Good and Bad Are Absolutes
Children often think in a very concrete way, so the use of the words ‘good’ and ‘bad’ can get confused. For example, if a tickle is uncomfortable, they might call this ‘a bad touch’. Sexual touch may not always feel bad or painful, stroking can feel and be called ‘a good touch’
Perpetrators Are Often ‘Good’ People in the Eyes of Children
Bad touching will most likely come from a person that a child knows, trust and even loves. They may not regard this person or the touch as ‘bad’. This means that it might be harder for them to report because it’s confusing.
Whereas by referring to the behaviour as ‘an unsafe touch’ it may be easier to disclose. This removes guilt and keeps them from having to make a subjective or moral distinction about the perpetrator.

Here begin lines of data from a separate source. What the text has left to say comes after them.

Machine-learning estimates, not calculations

compound  space group  case  functional  result
monoclinic HfO2  P21/c  B on Hf's site next to interstitial N  ML-predicted HSE06  charge-neutral pair binding energy 3.67 eV
4H-SiC  -  Ag_C substitutional defect adjacent to an extra O atom between lattice sites  ML-estimated HSE06  binding energy of the pair in charge state -3 0.58 eV
Ge-I  -  interstitial H next to interstitial Na  surrogate HSE06  pair binding energy for a Fermi level at mid-gap 0.7 eV
bixbyite In2O3  -  Hf in place of one In atom next to K replacing an In atom  ML-predicted HSE06  binding energy associated with Hf_In(+1) + K_In(+1) → Hf_In–K_In(+2) 0.05 eV
zinc-blende InP  -  Ni substituting for In as a nearest neighbour of Mn at an interstitial site  ML-estimated HSE06  binding energy (attraction positive) for Ni_In(-1) + Mn_i(+2) → Ni_In–Mn_i(+1) 1.04 eV
zinc-blende SiGe  -  Sb substituting for Si beside S in place of one Ge atom, an ordered alloy  estimated HSE06  binding energy (positive if they attract) (S_Ge(0) + Sb_Si(+1) → S_Ge–Sb_Si(+1)) 1.05 eV
β-Ga2O3  -  P_O-Li_i complex  ML-estimated HSE06  binding energy of the neutral pair 2.14 eV
rhombohedral LaAlO3  R-3c  nearest-neighbour configuration of a single Be atom replacing Al and Si at a site normally held by Al  ML-HSE06  binding energy (positive if they attract) (between neutral defects) 4.89 eV
silicon  -  In_Si-Be_i pair  estimated HSE06  neutral binding energy 1.08 eV
α-quartz SiO2  P3221  Sn_Si substitutional defect directly beside the V_Si defect  ML-estimated HSE06  binding energy of the complex formed via Sn_Si(0) + v_Si(0) → Sn_Si–v_Si(0) 1.53 eV
zinc-blende BAs  -  complex of a Mn atom occupying a B site and Zn substituting for B  surrogate HSE06  binding energy (positive if they attract) (Mn_B(0) + Zn_B(+1) → Mn_B–Zn_B(+1)) 0.27 eV
rutile SnO2  -  Sr on Sn's site next to interstitial Cu  ML-predicted HSE06  binding energy at E_F = mid-gap 2.2 eV
monoclinic ZrO2  -  Ba on Zr's site next to Si on Zr's site  ML-predicted HSE06  binding energy (positive if they attract) (between neutral defects) 1.8 eV
hexagonal La2O3  -  extra Na atom between lattice sites and the C_O substitutional defect side by side  ML-HSE06  binding energy (Fermi level at mid-gap) -0.23 eV
alpha-Al2O3  R-3c  interstitial K beside a Mo_Al substitution  surrogate HSE06  binding energy for E_F pinned at the conduction band's bottom 1.51 eV
bulk 2H-WS2  -  single S vacancy paired with Sc occupying one W site at nearest-neighbour distance  ML-estimated HSE06  energy released by the reaction Sc_W(-1) + v_S(0) → Sc_W–v_S(-1) 0.4 eV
Machine-learning estimates, not calculations

crystal; functional; remark; work of separation [J/m2]
R-3 ZnPdF6(0001) on P42/mbc SeO2(100); ML-r²SCAN+rVV10; -; 0.16
Imm2 Cu2GeTe3(121) on R3m MoS2(0001); ML-r²SCAN+rVV10; this method failed a lab check: work of separation; 0.21
Zr₅Te₄(100) on an aluminum arsenide (100) substrate; ML-r²SCAN+rVV10; this method failed a lab check: work of separation; 1.2
iron(110)/calcium tungstate (001); ML-r²SCAN+rVV10; this method failed a lab check: a work of adhesion's change between two substrates; 1.39
molybdenum diboride (101̄4) on a RuAl₂(001) substrate; ML-r²SCAN+rVV10; this method failed a lab check: work of separation; 3.12
P6/mmm ThIr5(0001) on Pnnm CuSe2(101); ML-r²SCAN+rVV10; -; 2.99
potassium oxide (111) on a sodium oxide (110) substrate; ML-r²SCAN+rVV10; -; 0.54
lanthanum dihydride (111) on a silver copper sulfide (100) substrate; ML-r²SCAN+rVV10; this method failed a lab check: work of separation; 1.59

We Don’t Want Our Children to Associate Pleasure With Shame
Given our sexual health education now and the lack of knowledge around pleasure and shame it’s important that pleasure is not associated with good touch. This applies to a child’s future healthy sexual relationships too.
Using Good Touch Bad Touch Versus Safe Touch Unsafe Touch
We attach ‘blanket statements’, emotions, feelings and literal meaning when using the words ‘good’ and ‘bad’. Using the words ‘safe’ and ‘unsafe’ are more objective and imply security making it easier for children to describe the behaviours they observe or experience first-hand.
I also believe that it is important to use the words ‘safe’ and ‘unsafe’ to describe behaviours rather than confusing emotive descriptions of people, stereotypes, and similarly with many of the other choices we make throughout life. It’s the same use of language that will protect women and children from domestic violence. For example, it’s much easier for a child to describe daddy’s unsafe behaviour when the daddy they love (and regard as ‘good’ not ‘bad’) is violent towards mummy.
A very small change in wording can ultimately make a huge difference when it comes to your child who can articulate their safety and experiences – and carrying with this, less fear, shame and guilt.